**WORK ORDER**
List the names of all the functions that appear in the text on programming with VART, in order of first appearance and without their parameters or return types.

**SELECTED EXCERPT**

Deploying and Running the Model

Programming with VART

Vitis AI provides a C++ DpuRunner class with the following interfaces:

std::pair<uint32_t, int> execute_async(  
					const std::vector<TensorBuffer*>& input,  
					const std::vector<TensorBuffer*>& output);
Note: For historical reasons, this function is actually a blocking function, not an asynchronous non-blocking function.
  1. Submit input tensors for execution and output tensors to store results. The host pointer is passed using the TensorBuffer object. This function returns a job ID and the status of the function call.
    int wait(int jobid, int timeout);

    The job ID returned by execute_async is passed to wait() to block until the job is complete and the results are ready.

    TensorFormat get_tensor_format()
  2. Query the DpuRunner for the tensor format it expects.

    Returns DpuRunner::TensorFormat::NCHW or DpuRunner::TensorFormat::NHWC

    std::vector<Tensor*> get_input_tensors()
  3. Query the DpuRunner for the shape and name of the output tensors it expects for its loaded Vitis AI model.
    std::vector<Tensor*> get_output_tensors()
  4. To create a DpuRunner object call the following:
    create_runner(const xir::Subgraph* subgraph, const std::string& mode = "")

    It returns the following:

    std::unique_ptr<Runner>

The input to create_runner is a XIR subgraph generated by the Vitis AI compiler.

TIP: To enable multi-threading with VART, create a runner for each thread.

**GIVEN INFORMATION**
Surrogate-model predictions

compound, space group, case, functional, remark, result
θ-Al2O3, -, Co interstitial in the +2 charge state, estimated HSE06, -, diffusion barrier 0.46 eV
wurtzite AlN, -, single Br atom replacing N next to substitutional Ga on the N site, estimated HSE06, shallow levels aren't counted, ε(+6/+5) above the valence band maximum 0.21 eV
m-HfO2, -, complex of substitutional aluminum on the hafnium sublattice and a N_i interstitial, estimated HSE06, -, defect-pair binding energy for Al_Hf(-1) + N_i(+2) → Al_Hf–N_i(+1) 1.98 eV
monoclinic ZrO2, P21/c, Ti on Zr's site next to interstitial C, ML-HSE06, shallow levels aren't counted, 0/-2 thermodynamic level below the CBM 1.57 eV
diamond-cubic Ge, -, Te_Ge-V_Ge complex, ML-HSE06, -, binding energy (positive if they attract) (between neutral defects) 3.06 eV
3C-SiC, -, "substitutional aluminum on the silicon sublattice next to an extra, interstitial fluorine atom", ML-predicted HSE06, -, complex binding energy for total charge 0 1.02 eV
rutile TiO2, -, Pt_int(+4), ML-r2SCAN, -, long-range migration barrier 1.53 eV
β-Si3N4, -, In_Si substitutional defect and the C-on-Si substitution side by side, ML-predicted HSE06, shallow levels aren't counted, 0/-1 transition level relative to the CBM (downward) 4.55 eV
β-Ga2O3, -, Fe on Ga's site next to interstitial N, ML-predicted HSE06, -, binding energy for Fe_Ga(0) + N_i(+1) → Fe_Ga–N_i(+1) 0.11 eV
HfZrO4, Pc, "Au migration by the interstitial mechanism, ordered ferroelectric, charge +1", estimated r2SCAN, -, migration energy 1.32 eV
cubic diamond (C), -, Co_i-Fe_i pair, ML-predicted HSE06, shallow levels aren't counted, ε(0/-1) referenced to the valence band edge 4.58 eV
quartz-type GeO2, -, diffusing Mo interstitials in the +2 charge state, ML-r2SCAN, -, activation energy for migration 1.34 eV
---
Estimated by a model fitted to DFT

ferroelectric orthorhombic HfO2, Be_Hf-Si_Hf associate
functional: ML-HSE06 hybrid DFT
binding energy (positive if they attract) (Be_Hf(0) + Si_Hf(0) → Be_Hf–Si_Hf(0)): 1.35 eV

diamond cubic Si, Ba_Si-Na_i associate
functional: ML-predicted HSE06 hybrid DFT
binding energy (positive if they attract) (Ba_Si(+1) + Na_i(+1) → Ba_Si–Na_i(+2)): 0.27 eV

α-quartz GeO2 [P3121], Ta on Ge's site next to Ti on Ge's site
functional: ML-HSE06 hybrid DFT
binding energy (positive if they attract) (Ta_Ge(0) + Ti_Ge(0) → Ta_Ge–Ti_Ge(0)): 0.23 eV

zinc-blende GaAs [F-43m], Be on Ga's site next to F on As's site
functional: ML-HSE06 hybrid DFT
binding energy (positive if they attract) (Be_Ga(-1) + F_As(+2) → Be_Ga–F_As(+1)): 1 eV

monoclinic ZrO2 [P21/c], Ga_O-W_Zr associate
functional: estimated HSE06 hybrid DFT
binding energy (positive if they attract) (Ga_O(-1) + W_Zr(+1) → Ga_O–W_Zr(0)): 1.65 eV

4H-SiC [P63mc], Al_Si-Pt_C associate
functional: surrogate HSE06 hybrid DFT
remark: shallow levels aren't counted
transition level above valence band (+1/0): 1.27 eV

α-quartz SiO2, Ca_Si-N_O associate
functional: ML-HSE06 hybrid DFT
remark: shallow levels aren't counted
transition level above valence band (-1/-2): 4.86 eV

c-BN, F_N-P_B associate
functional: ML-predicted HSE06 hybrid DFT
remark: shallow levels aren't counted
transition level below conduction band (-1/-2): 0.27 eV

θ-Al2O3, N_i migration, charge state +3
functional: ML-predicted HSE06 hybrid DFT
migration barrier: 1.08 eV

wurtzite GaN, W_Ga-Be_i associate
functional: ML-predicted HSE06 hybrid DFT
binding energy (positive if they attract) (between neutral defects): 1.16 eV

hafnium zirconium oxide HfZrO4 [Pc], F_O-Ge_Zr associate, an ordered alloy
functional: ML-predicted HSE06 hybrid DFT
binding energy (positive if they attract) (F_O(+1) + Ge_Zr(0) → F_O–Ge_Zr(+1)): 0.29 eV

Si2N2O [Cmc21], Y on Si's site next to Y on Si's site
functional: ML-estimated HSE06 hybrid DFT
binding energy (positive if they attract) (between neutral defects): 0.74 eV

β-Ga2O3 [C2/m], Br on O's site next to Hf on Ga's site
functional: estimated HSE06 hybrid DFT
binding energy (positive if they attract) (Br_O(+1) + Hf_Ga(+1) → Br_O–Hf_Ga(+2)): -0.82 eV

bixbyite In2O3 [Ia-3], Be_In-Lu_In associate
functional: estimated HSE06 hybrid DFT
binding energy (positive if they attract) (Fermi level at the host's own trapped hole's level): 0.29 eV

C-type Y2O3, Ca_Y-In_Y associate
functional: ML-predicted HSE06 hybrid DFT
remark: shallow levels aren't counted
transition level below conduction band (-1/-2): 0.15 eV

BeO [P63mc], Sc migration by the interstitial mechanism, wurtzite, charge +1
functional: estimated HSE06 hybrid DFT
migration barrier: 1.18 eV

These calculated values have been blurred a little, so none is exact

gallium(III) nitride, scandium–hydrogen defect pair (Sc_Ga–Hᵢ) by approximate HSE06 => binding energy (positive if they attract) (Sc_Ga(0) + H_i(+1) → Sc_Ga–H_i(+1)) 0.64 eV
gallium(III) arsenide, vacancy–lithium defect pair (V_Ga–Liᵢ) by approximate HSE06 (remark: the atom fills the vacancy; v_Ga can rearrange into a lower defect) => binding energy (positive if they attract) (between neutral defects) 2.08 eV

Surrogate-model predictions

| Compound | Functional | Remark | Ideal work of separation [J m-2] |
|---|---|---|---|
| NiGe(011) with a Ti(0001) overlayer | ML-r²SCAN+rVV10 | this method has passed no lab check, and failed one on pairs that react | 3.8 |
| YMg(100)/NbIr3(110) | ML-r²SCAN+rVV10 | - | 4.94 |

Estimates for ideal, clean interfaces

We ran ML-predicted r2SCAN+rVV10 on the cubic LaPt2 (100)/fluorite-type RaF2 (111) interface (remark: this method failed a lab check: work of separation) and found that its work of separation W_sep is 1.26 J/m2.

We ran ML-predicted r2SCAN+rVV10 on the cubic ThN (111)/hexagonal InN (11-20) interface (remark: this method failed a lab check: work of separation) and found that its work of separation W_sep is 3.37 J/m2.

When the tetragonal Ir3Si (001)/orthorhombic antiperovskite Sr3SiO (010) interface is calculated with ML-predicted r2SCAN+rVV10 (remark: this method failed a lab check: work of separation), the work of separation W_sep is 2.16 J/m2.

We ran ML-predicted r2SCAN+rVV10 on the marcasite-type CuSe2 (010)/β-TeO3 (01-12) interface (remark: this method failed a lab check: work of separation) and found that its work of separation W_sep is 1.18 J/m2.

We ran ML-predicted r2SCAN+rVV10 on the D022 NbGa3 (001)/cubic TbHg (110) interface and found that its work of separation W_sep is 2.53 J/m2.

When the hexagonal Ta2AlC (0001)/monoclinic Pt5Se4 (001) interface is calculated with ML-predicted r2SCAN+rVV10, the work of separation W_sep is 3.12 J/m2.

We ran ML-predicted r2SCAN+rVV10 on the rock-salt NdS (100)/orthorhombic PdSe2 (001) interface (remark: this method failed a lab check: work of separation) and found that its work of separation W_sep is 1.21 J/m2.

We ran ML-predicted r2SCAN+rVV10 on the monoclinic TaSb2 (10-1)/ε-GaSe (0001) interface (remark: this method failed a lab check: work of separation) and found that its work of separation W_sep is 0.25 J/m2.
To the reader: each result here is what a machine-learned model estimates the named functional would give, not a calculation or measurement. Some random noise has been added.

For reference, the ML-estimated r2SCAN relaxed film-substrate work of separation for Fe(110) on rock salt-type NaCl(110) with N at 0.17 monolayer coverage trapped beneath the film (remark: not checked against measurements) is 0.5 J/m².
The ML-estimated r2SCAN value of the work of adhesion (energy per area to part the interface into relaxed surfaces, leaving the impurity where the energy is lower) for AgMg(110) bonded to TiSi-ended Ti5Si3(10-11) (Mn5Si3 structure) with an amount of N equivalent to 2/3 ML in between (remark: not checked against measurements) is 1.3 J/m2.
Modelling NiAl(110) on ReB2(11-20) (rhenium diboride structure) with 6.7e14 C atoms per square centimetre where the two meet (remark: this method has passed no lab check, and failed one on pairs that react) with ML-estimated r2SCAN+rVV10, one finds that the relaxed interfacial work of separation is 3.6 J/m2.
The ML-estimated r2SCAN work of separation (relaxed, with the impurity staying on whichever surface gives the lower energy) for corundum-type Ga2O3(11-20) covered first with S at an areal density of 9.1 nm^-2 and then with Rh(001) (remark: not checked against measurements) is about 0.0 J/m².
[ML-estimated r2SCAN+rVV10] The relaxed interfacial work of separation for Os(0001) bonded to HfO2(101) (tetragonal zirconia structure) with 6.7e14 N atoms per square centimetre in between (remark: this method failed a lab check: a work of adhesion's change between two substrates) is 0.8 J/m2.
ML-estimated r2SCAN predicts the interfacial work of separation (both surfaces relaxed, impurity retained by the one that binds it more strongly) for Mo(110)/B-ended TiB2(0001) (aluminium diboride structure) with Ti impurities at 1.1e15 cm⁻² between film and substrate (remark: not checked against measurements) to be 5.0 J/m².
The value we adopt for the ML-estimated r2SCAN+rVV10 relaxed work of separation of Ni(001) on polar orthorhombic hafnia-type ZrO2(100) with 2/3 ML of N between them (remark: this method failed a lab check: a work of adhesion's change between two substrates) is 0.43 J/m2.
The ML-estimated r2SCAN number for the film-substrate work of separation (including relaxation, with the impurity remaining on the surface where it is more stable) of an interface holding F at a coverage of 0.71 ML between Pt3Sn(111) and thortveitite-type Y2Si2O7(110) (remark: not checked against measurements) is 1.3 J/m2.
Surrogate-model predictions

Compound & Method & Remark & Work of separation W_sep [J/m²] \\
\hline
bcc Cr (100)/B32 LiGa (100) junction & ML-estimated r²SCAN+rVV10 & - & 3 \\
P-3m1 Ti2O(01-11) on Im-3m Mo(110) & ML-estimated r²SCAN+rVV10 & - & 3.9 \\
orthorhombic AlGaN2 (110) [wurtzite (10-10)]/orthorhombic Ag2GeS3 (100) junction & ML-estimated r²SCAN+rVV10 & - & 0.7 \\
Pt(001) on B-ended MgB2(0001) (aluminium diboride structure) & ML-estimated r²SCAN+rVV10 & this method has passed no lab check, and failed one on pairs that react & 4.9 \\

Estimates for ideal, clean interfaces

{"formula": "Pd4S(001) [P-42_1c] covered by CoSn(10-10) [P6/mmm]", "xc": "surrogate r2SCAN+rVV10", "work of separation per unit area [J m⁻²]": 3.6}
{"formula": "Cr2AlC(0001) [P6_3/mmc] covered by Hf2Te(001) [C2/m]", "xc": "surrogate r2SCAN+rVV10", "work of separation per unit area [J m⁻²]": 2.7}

**YOUR SOLUTION**
- execute_async
- wait
- get_tensor_format
- get_input_tensors
- get_output_tensors
- create_runner